The deadly tsunami that hit Japan in March 2011, killing up to 20,000 people, appeared to have cemented belief among scientists that unusual animal behaviours (UABs) can be used to predict earthquakes.
A study found owners of pets and dairy cows observed UABs days or hours before the earthquake.
Milk yields at a dairy facility 340 km from the epicentre decreased significantly a week to the earthquake.

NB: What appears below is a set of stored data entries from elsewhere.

crystal  space group  case  method  remark  result  measured
TiZrWN3  P-6, hexagonal  -  r²SCAN+SOC  -  ρλ figure of merit for c-axis transport 18.50 10⁻¹⁶ Ω m²  -
Cd2As3P  C2  -  DFT-r2SCAN  -  κl,avg (300 K) 3.688 W/(m K); isotopically pure lattice thermal conductivity κ_pure at 300 K, averaged over x, y and z 3.719 W/(m K)  -
HfTiGe2  R-3m, rhombohedral  -  PET-MAD-S 1.6 (machine-learned potential)  -  E_form -0.59 eV/atom  -
Ga3AlSbAs3  Amm2  -  DFT-PBEsol  -  G_Hill 38.41 GPa; modulus of elasticity (Hill average) 96.15 GPa; Voigt-Reuss-Hill Poisson ratio ν_VRH 0.252; Vickers hardness predicted by an empirical model 5.800 GPa; longitudinal sound speed in the polycrystalline material 4.805 km/s  -
Sr2PdAl2Ga  P-6m2, hexagonal  -  DFT-PBEsol  -  minimum optical phonon frequency ω_min at the Γ point (imaginary modes negative) 71.86 1/cm  -
thortveitite-type yttrium disilicate  -  -  DFT-r2SCAN  -  average distance d_avg from Y to the 6 nearest atoms 2.272 Å  -
PbGe6Si  P3m1, trigonal  -  DFT (LDA)  -  computed energy band gap 0.00 eV  -
Ca3IrC4  C2/m  -  DFT-HSE06  -  E_form -0.20 eV/atom  -
Ca4SeS5  Cm, monoclinic  -  DFT-PBEsol  -  εs 28.1  -
Ba2HfZrO6  Fm-3m, cubic  -  DFT-HSE06  -  atomic volume 14.6 Å3/atom  -
ScAg2In4  P4/mmm, tetragonal  -  OFR2  -  DOS near EF (about ±0.2 eV) 0.385 states/eV per atom  -
PbZnO2  Pnma  at 8 GPa  DFT-HSE06  -  minimum optical phonon frequency ω_min at the Γ point (imaginary modes negative) 32.98 1/cm  -
GeSi5  Imm2, orthorhombic  at 2 GPa  DFT-PBEsol  without LO-TO splitting  ω_max(Γ) 511 1/cm  -
YGa6AlN8  P-42m, tetragonal  -  DFT-PBEsol  -  E_form -0.74 eV/atom  -
Fe2Cu3  I4/mmm, tetragonal  -  EAM (force field)  -  C44 69.02 GPa; Voigt-Reuss-Hill Poisson ratio ν_VRH 0.366; longitudinal sound speed in the polycrystalline material 4.615 km/s; transverse elastic wave velocity in the polycrystal 2.124 km/s; Debye temperature derived from elastic moduli 311.7 K  -
Mo2WB6  R-3m  -  DFT-PBEsol  -  DOS near EF (about ±0.4 eV) 0.399 states/eV per atom; G_Hill 148.1 GPa; modulus of elasticity (Hill average) 384.0 GPa; Voigt-Reuss-Hill Poisson ratio ν_VRH 0.296; longitudinal sound speed in the polycrystalline material 7.389 km/s; transverse elastic wave velocity in the polycrystal 3.974 km/s  -
ScGa2N3  Immm  -  DFT-HSE06  -  computed min. direct gap 2.960 eV  -
Sn4SeTe3  R-3m  -  TASK  -  computed min. direct gap 0.411 eV  -
Cd3Zn2S5  R3m, rhombohedral  -  DSH  -  computed energy band gap 2.79 eV  -
Ga2S2Te  I4_1md, tetragonal  +1.5% biaxial strain in the (110) plane, other dimensions held  MS0  -  computed energy band gap 2.52 eV  -
ZrPdGe2  P4/nmm  -  DFT-HSE06  without LO-TO splitting  ω_max(Γ) 235 1/cm  -
Ga2H2IBr3  P3m1, trigonal  -  SG4  -  DOS near EF (about ±0.2 eV) 0.395 states/eV per atom  -
Pb2TiNbO6  P4/mmm  -  r²SCAN+rVV10+SOC  -  atomic volume 12.7 Å3/atom  -
wurtzite beryllium oxide  -  +6.75% shear strain between [1-100] and [11-20]  DFT-PBEsol  -  minimum optical phonon frequency ω_min at the Γ point (imaginary modes negative) 314.3 1/cm; average ε∞ 3.133; directionally averaged long-wavelength refractive index 1.770  unstrained BeO (hexagonal, P63mc): refractive index = 1.719 (293 K); unstrained BeO (wurtzite, P63mc): electronic permittivity = 3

Calculated properties

1. the reaction CH3NC(CH)O* → CH3NC(C)O* + H* on Ru(10-11): RPBE//rev-vdW-DF2 E<sub>a</sub> from the adsorbed reactant 0.62 eV
2. H loss from cyclo[C(CHC)CCCHCHCH]* to the surface, giving cyclo[C(CC)CCCHCHCH]* + H*, on Mo(321): r2SCAN+rVV10//rev-vdW-DF2 (remark: the same calculation in rev-vdW-DF2 missed its lab check) E<sub>a</sub> from the adsorbed reactant 1.06 eV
First-principles data

With LDA, we obtain for MoVSTe₃ in #156 a net spin moment of 0.1 μ_B/atom.

With HSEsol, we obtain for VSnPtSe6 in P3m1 (+2% biaxial strain in the (0001) plane) a net spin moment of 0.2 μ_B/atom.

Calculations on Gd4Mn2P5 in P-3m1 with PBE+U yield a net spin moment of 3.0 μ_B/atom.

With GGA-PBEsol, we obtain for TiIn3O6 in R3 (+1.2% uniaxial strain along [11-20]) a net spin moment of 0.0 μ_B/atom.

With GGA-PBEsol, we obtain for ErGa₂ in #191 (+0.5% biaxial strain parallel to (101̄0)) a net spin moment of 0.8 μ_B/atom.

With RPBE, we obtain for CrFeHgZn in #99 (under an applied pressure of 8 GPa) (remark: not the ground state) a net spin moment of 1.4 μ_B/atom.

Calculations on Ni₃Fe in #166 (under an applied pressure of 6 GPa) with r²SCAN yield a net spin moment of 1.2 μ_B/atom. In experiments on Fe0.25Ni0.75 (Pm-3m) at ambient pressure, the saturation moment per atom is 1.22 μB (single crystal, 300 K, atomically ordered, volume magnetization).

With LDA, we obtain for ScMoMnCo in #99 a net spin moment of 0.2 μ_B/atom.

With revTPSS, we obtain for KCrAs₂O₇ in #5 a net spin moment of 0.3 μ_B/atom.

Calculations on Cr4SeTe3 in P4mm with LAK (remark: not the ground state) yield a net spin moment of 0.1 μ_B/atom.

Calculations on SnReS₃Se in #156 (under an applied pressure of 0.5 GPa) with HSEsol yield a net spin moment of 0.5 μ_B/atom.

Calculations on Fe₃AlH in #221 with GGA-PBEsol yield a net spin moment of 1.2 μ_B/atom.

With LDA, we obtain for SnVMoSe₆ in #156 a net spin moment of 0.1 μ_B/atom.

With WC, we obtain for Fe3NiB2 in Fmm2 a net spin moment of 0.8 μ_B/atom.

Calculations on a 2D slab of HfTiMoS₆ (in the HfSnMoS₆ lattice) with HSE yield a net spin moment of 0.2 μ_B/atom.

Calculations on La₃Al₅CrO₁₄ in #5 with r²SCAN yield a net spin moment of 0.1 μ_B/atom.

Calculated properties

* monoclinic InNb2O6 (space group C2/m, #12): r2SCAN meta-GGA (remark: has imaginary modes) most imaginary phonon frequency -370 cm-1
compound	symmetry	system	method	result	measured
wilkmanite (Ni3Se4)	C2/m	-	r2SCAN	theoretical density 6.87 g/cm³; ΔE vs. competing phases 40 meV/atom; atomization energy per atom 3.77 eV/atom; electronic density of states at the Fermi level N(EF) 0.42 per eV per atom	density = 6.88 g/cm³ (wilkmanite)
GeH	P-3m1	-	HSE06	calculated smallest valence-to-conduction band separation at the same k-point 1.75 eV; calculated band gap including spin-orbit coupling 1.64 eV	-
TcCo	Pmma	-	r2SCAN	maximum on-site magnetic moment 1.32 μ_B; saturation magnetic polarisation Js 0.00 T; magnitude of the spin polarisation of the Fermi-level density of states 0.00 %; min(E_non-FM) − EFM -53.7 meV per magnetic atom	-
Bi2S3	P-3m1	-	r2SCAN+rVV10	magnetic moment 0.00 μB/atom	-
MnPdPt2O6	Cmmm	-	r2SCAN+U	modulus of elasticity in shear 72 GPa; Young's modulus (Y) 194 GPa	-
ZnInSbTe	Pca2_1	temperature: 600, bands: hse06, carriers: holes, doping: 19	AMSET without the carriers' screening of phonons (r2SCAN's bands fitted to HSE06's, with spin-orbit coupling)	μp at 600 K from AMSET 52 cm2/V·s; hole mobility μh at 600 K along the second-highest-mobility axis (AMSET) 48 cm2/V·s; relative contribution of polar optical phonons to hole scattering in the pure crystal at 600 K 94 %; 1/τ_POP (holes, pure crystal, 600 K) 63.7 per ps; AMSET-calculated mobility at 600 K for a hole concentration of 10¹⁹ cm⁻³ 39 cm2/V·s; AMSET-predicted p-type electrical conductivity at a carrier density of 10¹⁹ cm⁻³ and T = 600 K 63 S/cm	-
CuMg2ScTe4	I-42m	-	r2SCAN+rVV10	average volume per atom 31.7 A^3/atom	-
Mg2VO3	C2/m	-	r2SCAN+U	magnetic moment 0.00 μB/atom	-
V2Mo2O11	R-3m	-	r2SCAN+rVV10	modulus of elasticity in shear 32 GPa; Young's modulus (Y) 82 GPa	-
CrTc2C2	P63/mmc	-	PBEsol	theoretical density 9.11 g/cm³; ΔE vs. competing phases 31 meV/atom; electronic density of states at the Fermi level N(EF) 0.42 per eV per atom	-
Rb3In3BiSb2	P4/nmm	-	r2SCAN+rVV10	hyperbolic window width ΔE 0.68 eV; CIELAB chroma C*ab 10; color coordinate L* 73; colour coordinate a* -5; colour coordinate b* 9; lowest plasma energy Ep over electric-field directions 0.69 eV	-
(NH4)6Zn6RhF21	R-3	-	r2SCAN+rVV10	magnetic moment 0.00 μB/atom	-
alpha-bismuth sesquioxide(010)	P2_1/c	-	r2SCAN+rVV10	ionization energy 5.22 eV	-
double perovskite Sr2VMoO6	-	-	r2SCAN, from the optical spectrum	plasma frequency ωp of the free electrons 2.15 eV	-
TaV3O10	Pc	-	r2SCAN+U	modulus of elasticity in shear 69 GPa; Young's modulus (Y) 175 GPa	-
KHg2NbMo2Te2Se4	C2	-	r2SCAN+rVV10	formation energy -0.68 eV/atom	-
According to DFT (r2SCAN), an O atom (bonded to 1 In and 2 Ga at 1.86 to 2.09 Å) in amorphous InGaZnO4 (cooled at 270 K/ps) (defect-free, quenched sample 3) (remark: such values missed their lab check; a learned potential made the glass) has an oxygen-17 quadrupolar coupling C_Q of 5.64 MHz and an asymmetry parameter η of the electric field gradient tensor of 0.07.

Computed values

According to an optimally tuned hybrid (PBE-based, with a spin-orbit correction), SrPbTi₂O₆ (strontium lead titanium oxide) (No. 38) has an offset of the lowest direct gap above the band gap, calculated with the optimally tuned hybrid of 0.00 eV. At the an optimally tuned hybrid (PBE-based, with a spin-orbit correction) level, BaS2 (I4/mcm) shows an offset of the lowest direct gap above the band gap, calculated with the optimally tuned hybrid of 0.34 eV.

orthorhombic Cd<sub>8</sub>SeTe<sub>7</sub> [Pmm2] by LDA (remark: doubtful: it includes the strain energy of another functional's geometry) → formation energy per atom -0.4 eV/atom
monoclinic ZrCdSi<sub>2</sub>O<sub>7</sub> [C2], -4.5% uniaxial strain along [100], other dimensions held by PBEsol → calculated lowest direct bandgap 3.953 eV
W3TiS8 [P-6m2] by LDA → density of states within about 0.4 eV of the Fermi energy 0.152 states/eV per atom
Ti5Cu6Al [Immm], +1.6% biaxial strain in the (010) plane by CHGNet 0.3.0 (machine-learned potential) → ΔE vs. the undeformed cell 0.594 meV per atom, half-trace of the in-plane stress tensor (compression negative) 0.355 GPa
cubic YB<sub>6</sub> [Pm-3m], -2% biaxial strain in the (110) plane by PBEsol → mean atomic volume 9 Å³/atom
orthorhombic Ag<sub>2</sub>GeS<sub>2</sub>Te [Imm2], +1.5% shear strain between [001] and [100] by PET-MAD-S 1.6 (machine-learned potential) → ΔE vs. the undeformed cell 0.367 meV per atom, shearing stress 0.278 GPa
monoclinic In<sub>8</sub>P<sub>3</sub>Sb<sub>5</sub> [Cm], Cm order with 46% unlike pairs by PET-OMat-S (machine-learned potential) → energy per atom referenced to the Cm-ordered phase with 54% unlike pairs 13.75 meV per atom
tetragonal Ir<sub>4</sub>MnLu<sub>2</sub>As<sub>3</sub> [P-4m2], on the lattice of La2MnIr4As3 by MGGAC → calculated E<sub>g</sub> 0.0 eV
tetragonal ScSi<sub>2</sub> [I4<sub>1</sub>/amd] by PET-MAD-S 1.6 (machine-learned potential) → mean atomic volume 17 Å³/atom [experiment: ScSi2 (P6/mmm): volume 14.97 Å³/atom (diffraction)]
tetragonal PbPd<sub>5</sub>Sb [P4/mmm] by PBEsol → density of states within about 0.2 eV of the Fermi energy 0.425 states/eV per atom
M-carbon (C) by PBEsol → softest optical mode frequency at q = 0 (negative if unstable) 474.4 cm^-1
monoclinic Ni<sub>3</sub>PdTi<sub>2</sub>HfAs<sub>4</sub> [Pm] by r2SCAN → Θ<sub>D</sub> (elastic) 374.8 K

Within 24 hours of the earthquake, dogs barked loudly, looked frightened or bit their owners while cats hid, became restless, meowed pathetically, took the kittens outside, climbed tall trees or simply disappeared.
The simple explanation for this is that these animals were able to sense the earth’s vibrations or the quake’s foreshocks much better than humans.
For some reason, this Japanese tsunami story keeps popping up in my mind every time I try to explain the behaviour of Kenyan politicians whenever a general election is approaching.
Although politics tends to be fluid and the past three presidential contests have gone down to the wire, you can tell the direction the wind is blowing at a particular time in a particular area by watching the steps or reading the lips of individual politicians.
Like the Japanese animals and their ‘Sixth Sense’, the politicians here react rather frantically to any perceived threats to their personal political careers.
With less than two years to the elections, they will be sniffing around or having their ears on the ground for any signs of danger. None will want to wait to be swept away by a political wave.
I believe this was the message Murang’a Senator Irungu Kang’ata meant to send in his leaked letter to President Uhuru Kenyatta recently. The letter purported to warn the President about the unpopularity of the BBI referendum in Mt Kenya region, which is fairly obvious.
But reports indicate Mr Kang’ata, who has ambitions to be the next Murang’a governor, is actually apprehensive about his own political survival in light of a wave of pro-William Ruto sentiment gathering in Mt Kenya. What he appears to lack is the courage and honesty of his Senate colleague Isaac Mwaura, who, upon jumping ship to the Ruto camp recently, admitted it was all about personal political survival.
Sometimes they react prematurely to perceived signals of political waves and their moves may be misleading, as Malava MP Mululu Injendi demonstrated last month.
But if President Kenyatta is to rescue BBI in Mt Kenya, he needs to take the concerns raised by the likes of Mr Kang’ata and Mr Mwaura seriously.
The tragedy about the pre-tsunami UABs in Japan was that people largely ignored them. In a rare positive story, the yelping and whimpering of a dog alerted a relative to the distress of a family trapped inside their house, leading to their rescue.